The fundamental difficulty in valuing these companies, the fund manager said, is that every company is a complex individual, and any single method of valuation only looks at the company from one particular perspective. In order for such valuations to be valid, all market participants need to agree to view the company from this one particular perspective.
Some in the market attribute the success of mutual funds more to their strategy of price quoting than to their ability to price IPOs. In their view, mutual fund firms have a knack for quoting a price that falls within the range provided by underwriters so they can be allotted more shares.
The price quoting process is “a game between institutions inquired, issuers and underwriters,” notes one market insider who declined to be named. “The demand for STAR Market shares is greater than the supply right now, so issuers and underwriters have more pricing power at the moment, while the institutions inquired are merely playing a supporting role.”
According to GF Securities Co.
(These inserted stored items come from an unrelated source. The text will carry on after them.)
First-principles data

When Zr$_{2}$HfNbSe$_{8}$ [#12] (+1% biaxial strain in the (100) plane) is calculated with r2SCAN+rVV10, the largest Nb–ligand distance in the first coordination shell is 2.629 Å and the ε$_{zz}$ (z normal to the (100) plane) is -0.548 %.

We ran DFT-r2SCAN on NbW [Cmmm] and found that its largest Nb–ligand distance in the first coordination shell is 2.794 Å.

When W2Nb [Cmcm] (+2.4% biaxial strain in the (100) plane) is calculated with DFT-r2SCAN, the largest Nb–ligand distance in the first coordination shell is 2.855 Å and the ε$_{zz}$ (z normal to the (100) plane) is -1.674 %.

When TlNbOBr$_{4}$ [#5] (at 1 GPa) is calculated with r2SCAN+rVV10, the largest Nb–ligand distance in the first coordination shell is 1.772 Å and the relative volume change is -4.161 %.

We ran DFT-r2SCAN on CrNb$_{2}$CN$_{2}$ [#71] (+3% biaxial strain in the (010) plane) and found that its largest Nb–ligand distance in the first coordination shell is 2.402 Å and its ε$_{zz}$ (z normal to the (010) plane) is -1.404 %.

When TaNb4Mo [Cmmm] is calculated with DFT-r2SCAN, the largest Nb–ligand distance in the first coordination shell is 3.326 Å.

We ran DFT-r2SCAN on Nb$_{2}$O$_{5}$ [#12] (+2% uniaxial strain along [001]) and found that its largest Nb–ligand distance in the first coordination shell is 2.135 Å.

When NbPt$_{2}$ [#71] (+2% uniaxial strain along [010]) is calculated with DFT-r2SCAN, the largest Nb–ligand distance in the first coordination shell is 2.829 Å and the average transverse strain is -0.748 %.

When Nb$_{3}$B$_{4}$ [#71] (-0.8% biaxial strain in the (100) plane) is calculated with DFT-r2SCAN, the largest Nb–ligand distance in the first coordination shell is 2.549 Å and the ε$_{zz}$ (z normal to the (100) plane) is 0.401 %.

We ran DFT-r2SCAN on ordered Ta$_{0.5}$Nb$_{0.5}$Bi [#25] (+2% biaxial strain in the (010) plane) and found that its largest Nb–ligand distance in the first coordination shell is 2.896 Å and its ε$_{zz}$ (z normal to the (010) plane) is -2.498 %.

We ran DFT-PBEsol on NbVN$_{2}$ [#44] (+1.2% uniaxial strain along [001]) and found that its largest Nb–ligand distance in the first coordination shell is 2.157 Å and its average transverse strain is -0.257 %.

When Ta$_{2}$NbSi [#40] is calculated with DFT-r2SCAN, the largest Nb–ligand distance in the first coordination shell is 3.149 Å.

We ran DFT-r2SCAN on NbMo$_{2}$ [#63] and found that its largest Nb–ligand distance in the first coordination shell is 2.813 Å.

When NbPd2 [Immm] (-3% biaxial strain in the (100) plane) is calculated with DFT-r2SCAN, the largest Nb–ligand distance in the first coordination shell is 2.942 Å and the ε$_{zz}$ (z normal to the (100) plane) is 4.056 %.

We ran DFT-HSE06 on AlNbO$_{4}$ [#65] (+3% uniaxial strain along [100]) and found that its largest Nb–ligand distance in the first coordination shell is 1.999 Å and its average transverse strain is -0.234 %.

When W$_{8}$NbMo [#2] (-1.5% biaxial strain in the (001) plane) is calculated with DFT-r2SCAN, the largest Nb–ligand distance in the first coordination shell is 2.777 Å and the ε$_{zz}$ (z normal to the (001) plane) is 1.309 %.

We ran DFT-HSE06 on CuNbO3 [C2/m] (-2% biaxial strain in the (001) plane) and found that its largest Nb–ligand distance in the first coordination shell is 2.270 Å and its ε$_{zz}$ (z normal to the (001) plane) is 0.752 %.

When ordered Ta$_{1.5}$Nb$_{2.5}$Au [#38] (at 2 GPa) is calculated with DFT-r2SCAN, the largest Nb–ligand distance in the first coordination shell is 3.457 Å and the relative volume change is -1.070 %.

When NbW$_{4}$Mo [#12] (+1.5% uniaxial strain along [010]) is calculated with DFT-r2SCAN, the largest Nb–ligand distance in the first coordination shell is 2.792 Å and the average transverse strain is -0.444 %.

When Nb$_{5}$Pd [#65] (+1% biaxial strain in the (010) plane) is calculated with DFT-r2SCAN, the largest Nb–ligand distance in the first coordination shell is 3.354 Å and the ε$_{zz}$ (z normal to the (010) plane) is -1.016 %.

When Nb3MoRu2 [Cmmm] (-0.75% biaxial strain in the (001) plane) is calculated with DFT-r2SCAN, the largest Nb–ligand distance in the first coordination shell is 3.205 Å and the ε$_{zz}$ (z normal to the (001) plane) is 0.682 %.

We ran DFT-r2SCAN on double perovskite LiLa$_{2}$NbO$_{6}$ (+0.5% biaxial strain in the (001) plane) and found that its largest Nb–ligand distance in the first coordination shell is 2.000 Å and its ε$_{zz}$ (z normal to the (001) plane) is -0.462 %.

We ran DFT-PBEsol on Nb [#70] (at 9 GPa) and found that its largest Nb–ligand distance in the first coordination shell is 2.956 Å and its relative volume change is -4.525 %.

When D0a NbNi$_{3}$ is calculated with DFT-r2SCAN, the largest Nb–ligand distance in the first coordination shell is 2.615 Å.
Task: estimate the DFT (r2SCAN) result for LiCaBi (No. 216).
Answer: softest optical mode frequency at q = 0 (negative if unstable) 167.4 cm^-1

Q: What does DFT-PBE give for Sr₂YInTe₅ (No. 36)?
A: The softest optical mode frequency at q = 0 (negative if unstable) is 30.56 cm^-1.

Task: estimate the GFN1-xTB (tight binding) result for α-Bi₂Se₃.
Answer: softest optical mode frequency at q = 0 (negative if unstable) 46.19 cm^-1

Q: What does DFT-PBEsol give for trigonal Mg₃As₂ (-1% biaxial strain in the (10-10) plane)?
A: The softest optical mode frequency at q = 0 (negative if unstable) is 109.8 cm^-1.

Task: estimate the DFT-PBE result for β-CoGa (+1.6% uniaxial strain along [111], other dimensions held).
Answer: softest optical mode frequency at q = 0 (negative if unstable) 208.7 cm^-1

Task: estimate the SevenNet-l3i5 (machine-learned potential) result for PbZnTe₂ (No. 156).
Answer: softest optical mode frequency at q = 0 (negative if unstable) 17.47 cm^-1

Q: What does PBE+D3(BJ) give for PbF₄ (No. 139) (at 8 GPa)?
A: The softest optical mode frequency at q = 0 (negative if unstable) is 75.75 cm^-1, the average ε_∞ is 3.356 and the orientationally averaged refractive index in the long-wavelength limit is 1.832.

Task: estimate the DFT (LDA) result for HgZnSTe (No. 160) (at 4 GPa).
Answer: softest optical mode frequency at q = 0 (negative if unstable) 29.45 cm^-1

Task: estimate the MACE-MPA-0+D3(BJ) (machine-learned potential) result for Hf₃GeO₈ (No. 65).
Answer: softest optical mode frequency at q = 0 (negative if unstable) 79.60 cm^-1

Q: What does PBE+D3(BJ) give for 1T-TiSe₂ (+1.5% biaxial strain in the (0001) plane)?
A: The softest optical mode frequency at q = 0 (negative if unstable) is 139.9 cm^-1.

Task: estimate the SevenNet-l3i5 (machine-learned potential) result for SrHfO3 (R3m) (at 20 GPa).
Answer: softest optical mode frequency at q = 0 (negative if unstable) 72.03 cm^-1

Q: What does PET-OMAD-S (machine-learned potential) give for Sn₅C₇Si₄ (No. 156)?
A: The softest optical mode frequency at q = 0 (negative if unstable) is -39.30 cm^-1.

Q: What does DFT-PBE give for a two-dimensional structure of ordered SnS₀.₅Se₀.₅ (+2.4% uniaxial strain along a shortest lattice vector)?
A: The softest optical mode frequency at q = 0 (negative if unstable) is -86.55 cm^-1.

Q: What does GFN1-xTB (tight binding) give for C (Fd-3m) (+3% biaxial strain in the (001) plane, other dimensions held)?
A: The softest optical mode frequency at q = 0 (negative if unstable) is 1239 cm^-1.

Q: What does PET-OMat-S (machine-learned potential) give for Be₂CGe (No. 194) (remark: doubtful: it relaxed to a cell whose proportions differ from the given one's by over 8%)?
A: The softest optical mode frequency at q = 0 (negative if unstable) is -211.6 cm^-1.

Task: estimate the DFT (r2SCAN) result for Mg₂ZnO₃ (No. 164).
Answer: softest optical mode frequency at q = 0 (negative if unstable) 142.0 cm^-1, average ε_∞ 3.457, orientationally averaged refractive index in the long-wavelength limit 1.859 and birefringence n_∥ − n_⊥ relative to the optic axis -0.019

Q: What does DFT (LDA) give for Sb2AlP3 (P-3m1)?
A: The softest optical mode frequency at q = 0 (negative if unstable) is -29.78 cm^-1.

Task: estimate the DFT-PBEsol result for zinc-blende FeN (F-43m) (+1.2% biaxial strain in the (001) plane).
Answer: softest optical mode frequency at q = 0 (negative if unstable) 652.1 cm^-1

Q: What does DFT-PBEsol give for Ga₂AlP₂As (No. 156)?
A: The softest optical mode frequency at q = 0 (negative if unstable) is 63.42 cm^-1.

Q: What does DFT-PBEsol give for GeSi₂ (No. 44)?
A: The softest optical mode frequency at q = 0 (negative if unstable) is 98.15 cm^-1.

Task: estimate the DFT (r2SCAN) result for MgSiN₂ (No. 160) (on the lattice of MgGeN2).
Answer: softest optical mode frequency at q = 0 (negative if unstable) 224.5 cm^-1

Task: estimate the DFT-PBEsol result for B4 MgO (-0.8% uniaxial strain along [1-100]).
Answer: softest optical mode frequency at q = 0 (negative if unstable) 187.2 cm^-1

Task: estimate the PET-OMat-S (machine-learned potential) result for BiAs (R3m) (on the lattice of BiSb).
Answer: softest optical mode frequency at q = 0 (negative if unstable) 110.3 cm^-1

Task: estimate the DFT-PBE result for ordered Ga₀.₅Al₀.₅P (No. 156) (+1.6% uniaxial strain along [0001]).
Answer: softest optical mode frequency at q = 0 (negative if unstable) 93.92 cm^-1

Ltd. analyst Dai Kang, there are two things about price quoting to pay attention to in the early days of the STAR Market. The first is that investment value research reports issued by underwriters are playing a key guiding role in the pricing process. Take Suzhou HYC Technology Co. Ltd., the first company approved to list on the board, as an example. Its IPO price was set at 24.26 yuan per share. This is exactly the median price offered in the underwriter’s investment value research report. At the same time, about 80% of the quotes from institutions fell within the underwriter’s reference range, showing that institutional investors were for the most part being rational.
Dai suggested that early IPOs on the board are unlikely to be priced high, because the higher the IPO price, the higher the risk of falling below it. Therefore pricing lower is potentially good for underwriters, which have been required by the regulator to make investments in the companies they underwrite. Their investment value research reports have thus become one of the most important anchors in the price quoting process.